You are viewing a plain text version of this content. The canonical link for it is here.
Posted to dev@airflow.apache.org by David Klosowski <da...@thinknear.com> on 2016/08/03 01:49:35 UTC

DAG scheduled for start_date of today and an interval of 7 days keeps getting scheduled for the past

I have a DAG that I just deployed that the scheduler keeps scheduling for
the last two months in the past.

start_date: 8/5/2016

scheduled runs started:
7/3/2016
6/5/2016

Here is the gist of this DAG's architecture:

The DAG depends another dags tasks using 7 dynamic ExternalTaskSensors that
it builds which that represent 'daily' jobs and then has a DummyOperator
task which aggregates and triggers the 'weekly' job task upon completion.

Some of the code showcasing this:

run_for_date = datetime(2016, 8, 2)

args = {'owner': 'airflow',
        'depends_on_past': False,
        'start_date': run_for_date,
        'email': [alert_email],
        'email_on_failure': True,
        'email_on_retry': False,
        'retries': 1,
        'trigger_rule' : 'all_success'}

dag = DAG(dag_id='weekly_no_track', default_args=args,
          schedule_interval=timedelta(days=7),
          max_active_runs=1)

— INSTRUCTIONS FOR THE TASK —
In the post about a DAG that keeps getting scheduled for the past, what dag_id does the code give the DAG?

— INFORMATION SHOWN —
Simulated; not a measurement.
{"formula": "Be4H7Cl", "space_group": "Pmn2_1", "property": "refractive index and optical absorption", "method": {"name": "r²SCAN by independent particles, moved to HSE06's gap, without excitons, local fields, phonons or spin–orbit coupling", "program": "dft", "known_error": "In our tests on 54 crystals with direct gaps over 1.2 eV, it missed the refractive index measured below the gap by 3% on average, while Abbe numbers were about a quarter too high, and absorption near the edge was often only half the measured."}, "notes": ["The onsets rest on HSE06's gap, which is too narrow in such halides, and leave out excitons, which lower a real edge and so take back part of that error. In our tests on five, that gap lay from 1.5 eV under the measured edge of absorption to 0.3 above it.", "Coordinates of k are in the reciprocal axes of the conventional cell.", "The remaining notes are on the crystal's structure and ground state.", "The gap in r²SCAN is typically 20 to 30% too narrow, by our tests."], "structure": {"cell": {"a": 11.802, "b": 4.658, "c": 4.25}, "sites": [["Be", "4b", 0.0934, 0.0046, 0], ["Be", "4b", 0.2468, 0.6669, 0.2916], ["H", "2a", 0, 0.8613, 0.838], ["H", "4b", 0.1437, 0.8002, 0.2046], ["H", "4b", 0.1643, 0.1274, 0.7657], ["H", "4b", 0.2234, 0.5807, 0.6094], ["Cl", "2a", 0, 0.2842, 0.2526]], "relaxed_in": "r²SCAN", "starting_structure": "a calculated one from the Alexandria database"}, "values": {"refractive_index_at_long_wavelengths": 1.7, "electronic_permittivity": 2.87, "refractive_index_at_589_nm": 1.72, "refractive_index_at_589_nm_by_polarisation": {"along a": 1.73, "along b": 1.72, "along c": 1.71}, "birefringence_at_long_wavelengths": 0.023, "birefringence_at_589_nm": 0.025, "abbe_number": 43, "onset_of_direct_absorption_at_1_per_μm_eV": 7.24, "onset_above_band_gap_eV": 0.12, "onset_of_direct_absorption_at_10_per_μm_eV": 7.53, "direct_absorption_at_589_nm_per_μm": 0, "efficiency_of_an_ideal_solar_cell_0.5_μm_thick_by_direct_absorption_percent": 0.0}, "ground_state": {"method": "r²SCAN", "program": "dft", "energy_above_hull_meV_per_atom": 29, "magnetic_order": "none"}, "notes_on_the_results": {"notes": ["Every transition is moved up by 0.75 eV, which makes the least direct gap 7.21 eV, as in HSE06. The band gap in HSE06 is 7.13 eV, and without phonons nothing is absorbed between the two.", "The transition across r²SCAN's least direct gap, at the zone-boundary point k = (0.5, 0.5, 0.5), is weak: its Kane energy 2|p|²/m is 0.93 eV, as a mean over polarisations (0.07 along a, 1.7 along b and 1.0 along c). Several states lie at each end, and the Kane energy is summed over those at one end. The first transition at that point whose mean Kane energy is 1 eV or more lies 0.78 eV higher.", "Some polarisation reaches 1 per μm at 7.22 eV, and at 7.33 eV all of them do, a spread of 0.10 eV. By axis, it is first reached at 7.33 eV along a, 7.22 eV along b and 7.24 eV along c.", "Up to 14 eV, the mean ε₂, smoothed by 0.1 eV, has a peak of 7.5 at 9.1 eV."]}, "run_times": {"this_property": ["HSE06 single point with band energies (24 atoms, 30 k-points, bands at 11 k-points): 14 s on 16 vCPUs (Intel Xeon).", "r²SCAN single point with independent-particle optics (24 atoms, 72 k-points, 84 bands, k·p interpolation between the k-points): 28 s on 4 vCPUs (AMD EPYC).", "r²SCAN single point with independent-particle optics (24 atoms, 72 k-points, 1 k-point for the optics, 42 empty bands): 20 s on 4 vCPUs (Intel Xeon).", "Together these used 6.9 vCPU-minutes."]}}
---
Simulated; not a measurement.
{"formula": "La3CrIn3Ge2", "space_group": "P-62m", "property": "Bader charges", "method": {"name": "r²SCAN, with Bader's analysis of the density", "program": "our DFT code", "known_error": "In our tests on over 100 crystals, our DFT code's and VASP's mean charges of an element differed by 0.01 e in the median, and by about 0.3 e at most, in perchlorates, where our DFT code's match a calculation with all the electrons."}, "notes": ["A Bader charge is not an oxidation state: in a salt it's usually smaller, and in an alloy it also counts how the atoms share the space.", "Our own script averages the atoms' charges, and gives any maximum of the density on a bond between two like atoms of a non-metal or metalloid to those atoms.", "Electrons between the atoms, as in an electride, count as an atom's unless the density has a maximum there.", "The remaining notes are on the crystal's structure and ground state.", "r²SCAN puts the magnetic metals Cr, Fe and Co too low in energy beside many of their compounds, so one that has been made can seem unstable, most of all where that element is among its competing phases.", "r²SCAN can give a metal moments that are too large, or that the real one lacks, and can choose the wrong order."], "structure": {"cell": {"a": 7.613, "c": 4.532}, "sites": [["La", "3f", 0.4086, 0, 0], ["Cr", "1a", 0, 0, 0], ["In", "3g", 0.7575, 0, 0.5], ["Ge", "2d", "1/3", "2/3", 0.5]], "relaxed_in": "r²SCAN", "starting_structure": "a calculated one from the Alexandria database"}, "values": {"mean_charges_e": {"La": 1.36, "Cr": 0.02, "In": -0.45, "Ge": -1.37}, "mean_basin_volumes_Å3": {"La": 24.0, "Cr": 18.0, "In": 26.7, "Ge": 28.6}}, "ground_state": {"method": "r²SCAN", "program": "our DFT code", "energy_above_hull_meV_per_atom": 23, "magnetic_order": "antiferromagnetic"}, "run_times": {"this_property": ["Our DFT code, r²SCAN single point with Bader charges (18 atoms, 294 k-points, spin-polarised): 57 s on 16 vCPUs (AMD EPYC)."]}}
* * *
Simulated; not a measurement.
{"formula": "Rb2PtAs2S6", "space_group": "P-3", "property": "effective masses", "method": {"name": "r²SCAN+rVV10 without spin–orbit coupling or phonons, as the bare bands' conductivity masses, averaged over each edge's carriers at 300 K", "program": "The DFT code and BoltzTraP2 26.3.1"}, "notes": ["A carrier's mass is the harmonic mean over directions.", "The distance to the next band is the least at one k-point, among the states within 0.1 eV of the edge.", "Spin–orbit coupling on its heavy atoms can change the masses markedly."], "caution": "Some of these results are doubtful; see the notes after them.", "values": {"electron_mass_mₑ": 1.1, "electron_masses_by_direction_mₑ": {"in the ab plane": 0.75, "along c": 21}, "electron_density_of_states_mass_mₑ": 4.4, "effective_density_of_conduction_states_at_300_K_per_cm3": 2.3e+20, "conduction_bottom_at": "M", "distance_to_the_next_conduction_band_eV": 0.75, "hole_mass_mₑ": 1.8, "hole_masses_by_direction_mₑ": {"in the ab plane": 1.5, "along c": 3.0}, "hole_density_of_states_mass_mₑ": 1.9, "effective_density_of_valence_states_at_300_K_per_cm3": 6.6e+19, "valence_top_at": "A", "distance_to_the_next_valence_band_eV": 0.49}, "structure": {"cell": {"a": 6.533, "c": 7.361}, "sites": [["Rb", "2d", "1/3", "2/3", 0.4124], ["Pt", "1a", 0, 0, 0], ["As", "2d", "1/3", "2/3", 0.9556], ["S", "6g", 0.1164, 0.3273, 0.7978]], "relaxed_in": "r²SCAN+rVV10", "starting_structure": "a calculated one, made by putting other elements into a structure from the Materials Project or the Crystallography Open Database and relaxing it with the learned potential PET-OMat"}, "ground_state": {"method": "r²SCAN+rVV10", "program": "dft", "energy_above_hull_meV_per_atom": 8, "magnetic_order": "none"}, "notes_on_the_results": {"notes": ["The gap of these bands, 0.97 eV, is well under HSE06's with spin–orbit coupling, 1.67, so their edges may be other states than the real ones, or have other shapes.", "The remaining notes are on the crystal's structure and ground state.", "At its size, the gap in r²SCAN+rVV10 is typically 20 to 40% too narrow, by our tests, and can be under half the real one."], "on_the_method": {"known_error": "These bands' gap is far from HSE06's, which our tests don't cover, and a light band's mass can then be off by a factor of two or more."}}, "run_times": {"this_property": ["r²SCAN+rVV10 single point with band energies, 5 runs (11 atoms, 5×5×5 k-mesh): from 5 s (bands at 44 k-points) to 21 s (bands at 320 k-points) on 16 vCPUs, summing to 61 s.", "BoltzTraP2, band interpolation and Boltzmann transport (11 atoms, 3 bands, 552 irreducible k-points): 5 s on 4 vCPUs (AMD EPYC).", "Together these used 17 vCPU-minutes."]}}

— TASK SOLUTION —
weekly_no_track